# Exercise objective
Whenever a line contains "lowest", include it in the count; reply with the number of such lines in the data and nothing else.

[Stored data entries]

IrRhPt2 [P3m1] by PET-OMat-S (machine-learned potential) (remark: without LO-TO splitting) => highest zone-center phonon 215 cm-1
Si3C5 [P-43m] by Tersoff (force field) => volume 9.5 Å³/atom
L12 Ni3Ge [Pm-3m], at 4 GPa by r²SCAN => volume 10.8 Å³/atom
halite (NaCl), -0.75% biaxial strain in the (001) plane by PBEsol => lowest optical phonon at the zone centre (negative if imaginary) 164.9 cm⁻¹
fcc Ca [Fm-3m] by PBEsol => lattice constant a 5.455 Å, density 1.639 g/cm³, mean distance to the nearest neighbour 3.858 Å [experimental value: a = 5.588 Å (ccp, 298 K, average of several determinations), density 1550 kg/m³ (α fcc, 298 K)]
ZnSiN2 [R3m], +3% biaxial strain in the (11-20) plane by PBEsol => lattice constant a 3.112 Å, lattice constant c 15.94 Å, density 4.634 g/cm³, mean distance to the nearest neighbour 1.790 Å, shortest distance from N to its first shell of neighbours 1.668 Å, longest distance from N to its first shell of neighbours 2.185 Å
Ni3Sn2P2 [R-3m] by PBEsol => density of states within about 0.2 eV of the Fermi level 0.582 states/eV per atom, shear modulus (Hill average) 41.95 GPa, Young's modulus (Hill average) 112.5 GPa, elastic constant C11 167.6 GPa, elastic constant C12 95.43 GPa, elastic constant C13 85.69 GPa
Ti2CS [P63/mmc], -2% biaxial strain in the (0001) plane by PBEsol => strain normal to the (0001) plane 1.214 %
MoSi2-type Ti2Pd [I4/mmm], -0.75% biaxial strain in the (001) plane by MEAM (force field) (remark: doubtful: it relaxed to a cell whose proportions differ from the given one's by over 8%) => lowest optical phonon at the zone centre (negative if imaginary) 189.8 cm⁻¹
InI [Cmcm] by PET-OMAD-S (machine-learned potential) => formation energy -0.55 eV/atom [experimental value: formation enthalpy -116.3 kJ/mol (298 K)]
shandite Rh3Sn2S2 [R-3m] by r²SCAN => formation energy -0.56 eV/atom
Nb2W2CN [P4mm] by PBEsol => elastic constant C33 566.4 GPa, elastic constant C44 151.0 GPa, Drude plasma energy (mean over directions) 5.044 eV, Drude plasma energy (in the basal plane) 5.552 eV, Drude plasma energy (along c) 3.828 eV, resistivity times mean free path, ρλ (mean over directions) 12.15 10⁻¹⁶ Ω m²
Cd2SSe [P-4m2], -1% uniaxial strain along [001] by WC => theoretical band gap 0.67 eV
Ga4PN3 [P-43m] by SCAN (remark: doubtful: it includes the strain energy of another functional's geometry) => energy of mixing from GaP and GaN in the F-43m structure 220.2 meV/atom
face-centered cubic Sr by PBEsol => volume 51.9 Å³/atom [experimental value: volume 56.32 Å³/atom (diffraction)]
MoP [P-6m2] by r²SCAN => formation energy -0.71 eV/atom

# Expected answer
2